> [Your objective]: Give back the listing underneath, unchanged and complete.

> [Data section]:

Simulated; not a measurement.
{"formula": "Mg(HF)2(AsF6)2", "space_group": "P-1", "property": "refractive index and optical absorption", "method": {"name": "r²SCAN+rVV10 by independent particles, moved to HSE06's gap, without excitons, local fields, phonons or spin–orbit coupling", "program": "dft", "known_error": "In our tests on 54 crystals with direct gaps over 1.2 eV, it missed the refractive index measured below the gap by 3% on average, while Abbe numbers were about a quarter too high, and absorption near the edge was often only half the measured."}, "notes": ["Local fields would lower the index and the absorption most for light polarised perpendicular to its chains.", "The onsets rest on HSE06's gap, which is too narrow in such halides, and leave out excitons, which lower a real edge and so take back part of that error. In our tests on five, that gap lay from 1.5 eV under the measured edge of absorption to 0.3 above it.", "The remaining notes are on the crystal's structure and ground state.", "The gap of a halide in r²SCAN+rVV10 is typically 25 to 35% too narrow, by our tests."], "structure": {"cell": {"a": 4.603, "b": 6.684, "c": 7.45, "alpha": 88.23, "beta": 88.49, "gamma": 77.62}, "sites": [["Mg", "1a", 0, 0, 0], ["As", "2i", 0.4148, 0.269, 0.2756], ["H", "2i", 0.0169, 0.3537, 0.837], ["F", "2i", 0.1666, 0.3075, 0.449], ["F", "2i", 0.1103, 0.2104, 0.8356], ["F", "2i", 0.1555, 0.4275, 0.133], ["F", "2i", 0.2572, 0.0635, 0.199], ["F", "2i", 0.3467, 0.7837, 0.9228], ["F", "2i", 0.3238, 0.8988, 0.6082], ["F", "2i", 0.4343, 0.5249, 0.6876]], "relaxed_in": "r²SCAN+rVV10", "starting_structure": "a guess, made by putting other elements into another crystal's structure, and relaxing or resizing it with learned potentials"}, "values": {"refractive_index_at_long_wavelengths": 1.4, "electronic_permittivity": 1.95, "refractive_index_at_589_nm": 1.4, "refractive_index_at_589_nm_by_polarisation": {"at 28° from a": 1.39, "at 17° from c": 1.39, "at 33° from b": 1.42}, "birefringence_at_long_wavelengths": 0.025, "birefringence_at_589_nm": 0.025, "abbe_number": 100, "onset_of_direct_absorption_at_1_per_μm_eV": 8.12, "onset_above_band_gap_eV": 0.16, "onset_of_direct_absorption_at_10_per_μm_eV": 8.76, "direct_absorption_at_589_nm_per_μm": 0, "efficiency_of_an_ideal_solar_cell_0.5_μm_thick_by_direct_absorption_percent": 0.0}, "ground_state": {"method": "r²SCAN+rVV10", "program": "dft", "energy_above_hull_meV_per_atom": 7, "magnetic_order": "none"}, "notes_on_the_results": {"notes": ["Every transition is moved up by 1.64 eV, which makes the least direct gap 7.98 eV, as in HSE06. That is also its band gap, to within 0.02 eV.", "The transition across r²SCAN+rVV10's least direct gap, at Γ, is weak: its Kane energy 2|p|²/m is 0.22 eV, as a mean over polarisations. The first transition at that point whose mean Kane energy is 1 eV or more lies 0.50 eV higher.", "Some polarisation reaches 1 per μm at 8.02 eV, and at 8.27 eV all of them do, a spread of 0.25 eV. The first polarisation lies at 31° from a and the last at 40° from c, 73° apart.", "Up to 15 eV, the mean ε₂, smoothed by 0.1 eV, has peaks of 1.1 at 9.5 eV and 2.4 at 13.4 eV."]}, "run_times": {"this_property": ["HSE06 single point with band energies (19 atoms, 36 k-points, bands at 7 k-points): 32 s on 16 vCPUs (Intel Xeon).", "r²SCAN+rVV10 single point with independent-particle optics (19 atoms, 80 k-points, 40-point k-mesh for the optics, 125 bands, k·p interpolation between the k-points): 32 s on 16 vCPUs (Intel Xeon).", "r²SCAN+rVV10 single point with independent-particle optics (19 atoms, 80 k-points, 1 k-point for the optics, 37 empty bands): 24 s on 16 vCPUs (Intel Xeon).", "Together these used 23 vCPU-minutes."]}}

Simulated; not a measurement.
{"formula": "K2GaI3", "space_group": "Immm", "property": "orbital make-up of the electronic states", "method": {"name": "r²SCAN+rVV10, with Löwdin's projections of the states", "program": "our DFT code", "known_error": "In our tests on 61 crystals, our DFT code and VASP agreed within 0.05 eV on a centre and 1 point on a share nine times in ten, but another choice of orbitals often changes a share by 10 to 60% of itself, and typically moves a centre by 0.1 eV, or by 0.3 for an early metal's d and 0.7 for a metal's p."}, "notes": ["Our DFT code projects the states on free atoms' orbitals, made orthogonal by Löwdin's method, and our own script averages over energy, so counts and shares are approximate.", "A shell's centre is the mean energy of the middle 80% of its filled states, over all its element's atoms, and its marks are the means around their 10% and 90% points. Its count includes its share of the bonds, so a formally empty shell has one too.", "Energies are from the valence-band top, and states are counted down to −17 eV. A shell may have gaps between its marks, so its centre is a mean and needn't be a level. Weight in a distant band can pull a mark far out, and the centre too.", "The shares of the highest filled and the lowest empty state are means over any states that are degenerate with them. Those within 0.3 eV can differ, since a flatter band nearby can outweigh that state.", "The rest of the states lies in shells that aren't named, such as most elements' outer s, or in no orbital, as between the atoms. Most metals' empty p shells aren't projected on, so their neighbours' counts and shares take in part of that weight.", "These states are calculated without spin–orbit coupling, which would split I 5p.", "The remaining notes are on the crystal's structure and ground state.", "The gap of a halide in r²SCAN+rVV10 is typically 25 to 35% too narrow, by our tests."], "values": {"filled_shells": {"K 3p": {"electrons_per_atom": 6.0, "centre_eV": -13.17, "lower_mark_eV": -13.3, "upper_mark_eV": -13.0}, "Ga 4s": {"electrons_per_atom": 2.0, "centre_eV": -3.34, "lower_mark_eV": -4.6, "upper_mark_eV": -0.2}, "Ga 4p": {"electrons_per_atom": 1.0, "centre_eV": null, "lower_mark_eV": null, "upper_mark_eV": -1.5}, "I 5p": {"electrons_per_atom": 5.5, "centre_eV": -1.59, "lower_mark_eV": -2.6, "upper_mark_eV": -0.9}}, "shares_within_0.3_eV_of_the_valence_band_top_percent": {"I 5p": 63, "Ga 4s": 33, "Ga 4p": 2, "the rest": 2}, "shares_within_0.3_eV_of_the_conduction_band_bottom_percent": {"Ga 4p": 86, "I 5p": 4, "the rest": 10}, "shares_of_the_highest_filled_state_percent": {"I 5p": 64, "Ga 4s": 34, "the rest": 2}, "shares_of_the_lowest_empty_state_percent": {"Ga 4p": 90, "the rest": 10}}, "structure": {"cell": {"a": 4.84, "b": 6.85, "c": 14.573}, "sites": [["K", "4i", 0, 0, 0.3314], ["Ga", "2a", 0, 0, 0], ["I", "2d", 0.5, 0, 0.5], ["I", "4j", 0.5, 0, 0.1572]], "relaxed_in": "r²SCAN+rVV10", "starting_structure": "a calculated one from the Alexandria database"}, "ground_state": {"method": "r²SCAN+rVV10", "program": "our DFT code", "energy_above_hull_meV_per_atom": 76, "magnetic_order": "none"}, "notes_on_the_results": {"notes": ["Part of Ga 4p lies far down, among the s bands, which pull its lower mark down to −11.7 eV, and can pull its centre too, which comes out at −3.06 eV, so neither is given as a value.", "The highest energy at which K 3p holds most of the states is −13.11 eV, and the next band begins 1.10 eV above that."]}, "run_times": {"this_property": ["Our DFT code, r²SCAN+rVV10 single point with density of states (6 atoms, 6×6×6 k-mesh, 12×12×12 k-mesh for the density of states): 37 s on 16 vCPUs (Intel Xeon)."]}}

> [The completed task]:
Simulated; not a measurement.
{"formula": "Mg(HF)2(AsF6)2", "space_group": "P-1", "property": "refractive index and optical absorption", "method": {"name": "r²SCAN+rVV10 by independent particles, moved to HSE06's gap, without excitons, local fields, phonons or spin–orbit coupling", "program": "dft", "known_error": "In our tests on 54 crystals with direct gaps over 1.2 eV, it missed the refractive index measured below the gap by 3% on average, while Abbe numbers were about a quarter too high, and absorption near the edge was often only half the measured."}, "notes": ["Local fields would lower the index and the absorption most for light polarised perpendicular to its chains.", "The onsets rest on HSE06's gap, which is too narrow in such halides, and leave out excitons, which lower a real edge and so take back part of that error. In our tests on five, that gap lay from 1.5 eV under the measured edge of absorption to 0.3 above it.", "The remaining notes are on the crystal's structure and ground state.", "The gap of a halide in r²SCAN+rVV10 is typically 25 to 35% too narrow, by our tests."], "structure": {"cell": {"a": 4.603, "b": 6.684, "c": 7.45, "alpha": 88.23, "beta": 88.49, "gamma": 77.62}, "sites": [["Mg", "1a", 0, 0, 0], ["As", "2i", 0.4148, 0.269, 0.2756], ["H", "2i", 0.0169, 0.3537, 0.837], ["F", "2i", 0.1666, 0.3075, 0.449], ["F", "2i", 0.1103, 0.2104, 0.8356], ["F", "2i", 0.1555, 0.4275, 0.133], ["F", "2i", 0.2572, 0.0635, 0.199], ["F", "2i", 0.3467, 0.7837, 0.9228], ["F", "2i", 0.3238, 0.8988, 0.6082], ["F", "2i", 0.4343, 0.5249, 0.6876]], "relaxed_in": "r²SCAN+rVV10", "starting_structure": "a guess, made by putting other elements into another crystal's structure, and relaxing or resizing it with learned potentials"}, "values": {"refractive_index_at_long_wavelengths": 1.4, "electronic_permittivity": 1.95, "refractive_index_at_589_nm": 1.4, "refractive_index_at_589_nm_by_polarisation": {"at 28° from a": 1.39, "at 17° from c": 1.39, "at 33° from b": 1.42}, "birefringence_at_long_wavelengths": 0.025, "birefringence_at_589_nm": 0.025, "abbe_number": 100, "onset_of_direct_absorption_at_1_per_μm_eV": 8.12, "onset_above_band_gap_eV": 0.16, "onset_of_direct_absorption_at_10_per_μm_eV": 8.76, "direct_absorption_at_589_nm_per_μm": 0, "efficiency_of_an_ideal_solar_cell_0.5_μm_thick_by_direct_absorption_percent": 0.0}, "ground_state": {"method": "r²SCAN+rVV10", "program": "dft", "energy_above_hull_meV_per_atom": 7, "magnetic_order": "none"}, "notes_on_the_results": {"notes": ["Every transition is moved up by 1.64 eV, which makes the least direct gap 7.98 eV, as in HSE06. That is also its band gap, to within 0.02 eV.", "The transition across r²SCAN+rVV10's least direct gap, at Γ, is weak: its Kane energy 2|p|²/m is 0.22 eV, as a mean over polarisations. The first transition at that point whose mean Kane energy is 1 eV or more lies 0.50 eV higher.", "Some polarisation reaches 1 per μm at 8.02 eV, and at 8.27 eV all of them do, a spread of 0.25 eV. The first polarisation lies at 31° from a and the last at 40° from c, 73° apart.", "Up to 15 eV, the mean ε₂, smoothed by 0.1 eV, has peaks of 1.1 at 9.5 eV and 2.4 at 13.4 eV."]}, "run_times": {"this_property": ["HSE06 single point with band energies (19 atoms, 36 k-points, bands at 7 k-points): 32 s on 16 vCPUs (Intel Xeon).", "r²SCAN+rVV10 single point with independent-particle optics (19 atoms, 80 k-points, 40-point k-mesh for the optics, 125 bands, k·p interpolation between the k-points): 32 s on 16 vCPUs (Intel Xeon).", "r²SCAN+rVV10 single point with independent-particle optics (19 atoms, 80 k-points, 1 k-point for the optics, 37 empty bands): 24 s on 16 vCPUs (Intel Xeon).", "Together these used 23 vCPU-minutes."]}}

Simulated; not a measurement.
{"formula": "K2GaI3", "space_group": "Immm", "property": "orbital make-up of the electronic states", "method": {"name": "r²SCAN+rVV10, with Löwdin's projections of the states", "program": "our DFT code", "known_error": "In our tests on 61 crystals, our DFT code and VASP agreed within 0.05 eV on a centre and 1 point on a share nine times in ten, but another choice of orbitals often changes a share by 10 to 60% of itself, and typically moves a centre by 0.1 eV, or by 0.3 for an early metal's d and 0.7 for a metal's p."}, "notes": ["Our DFT code projects the states on free atoms' orbitals, made orthogonal by Löwdin's method, and our own script averages over energy, so counts and shares are approximate.", "A shell's centre is the mean energy of the middle 80% of its filled states, over all its element's atoms, and its marks are the means around their 10% and 90% points. Its count includes its share of the bonds, so a formally empty shell has one too.", "Energies are from the valence-band top, and states are counted down to −17 eV. A shell may have gaps between its marks, so its centre is a mean and needn't be a level. Weight in a distant band can pull a mark far out, and the centre too.", "The shares of the highest filled and the lowest empty state are means over any states that are degenerate with them. Those within 0.3 eV can differ, since a flatter band nearby can outweigh that state.", "The rest of the states lies in shells that aren't named, such as most elements' outer s, or in no orbital, as between the atoms. Most metals' empty p shells aren't projected on, so their neighbours' counts and shares take in part of that weight.", "These states are calculated without spin–orbit coupling, which would split I 5p.", "The remaining notes are on the crystal's structure and ground state.", "The gap of a halide in r²SCAN+rVV10 is typically 25 to 35% too narrow, by our tests."], "values": {"filled_shells": {"K 3p": {"electrons_per_atom": 6.0, "centre_eV": -13.17, "lower_mark_eV": -13.3, "upper_mark_eV": -13.0}, "Ga 4s": {"electrons_per_atom": 2.0, "centre_eV": -3.34, "lower_mark_eV": -4.6, "upper_mark_eV": -0.2}, "Ga 4p": {"electrons_per_atom": 1.0, "centre_eV": null, "lower_mark_eV": null, "upper_mark_eV": -1.5}, "I 5p": {"electrons_per_atom": 5.5, "centre_eV": -1.59, "lower_mark_eV": -2.6, "upper_mark_eV": -0.9}}, "shares_within_0.3_eV_of_the_valence_band_top_percent": {"I 5p": 63, "Ga 4s": 33, "Ga 4p": 2, "the rest": 2}, "shares_within_0.3_eV_of_the_conduction_band_bottom_percent": {"Ga 4p": 86, "I 5p": 4, "the rest": 10}, "shares_of_the_highest_filled_state_percent": {"I 5p": 64, "Ga 4s": 34, "the rest": 2}, "shares_of_the_lowest_empty_state_percent": {"Ga 4p": 90, "the rest": 10}}, "structure": {"cell": {"a": 4.84, "b": 6.85, "c": 14.573}, "sites": [["K", "4i", 0, 0, 0.3314], ["Ga", "2a", 0, 0, 0], ["I", "2d", 0.5, 0, 0.5], ["I", "4j", 0.5, 0, 0.1572]], "relaxed_in": "r²SCAN+rVV10", "starting_structure": "a calculated one from the Alexandria database"}, "ground_state": {"method": "r²SCAN+rVV10", "program": "our DFT code", "energy_above_hull_meV_per_atom": 76, "magnetic_order": "none"}, "notes_on_the_results": {"notes": ["Part of Ga 4p lies far down, among the s bands, which pull its lower mark down to −11.7 eV, and can pull its centre too, which comes out at −3.06 eV, so neither is given as a value.", "The highest energy at which K 3p holds most of the states is −13.11 eV, and the next band begins 1.10 eV above that."]}, "run_times": {"this_property": ["Our DFT code, r²SCAN+rVV10 single point with density of states (6 atoms, 6×6×6 k-mesh, 12×12×12 k-mesh for the density of states): 37 s on 16 vCPUs (Intel Xeon)."]}}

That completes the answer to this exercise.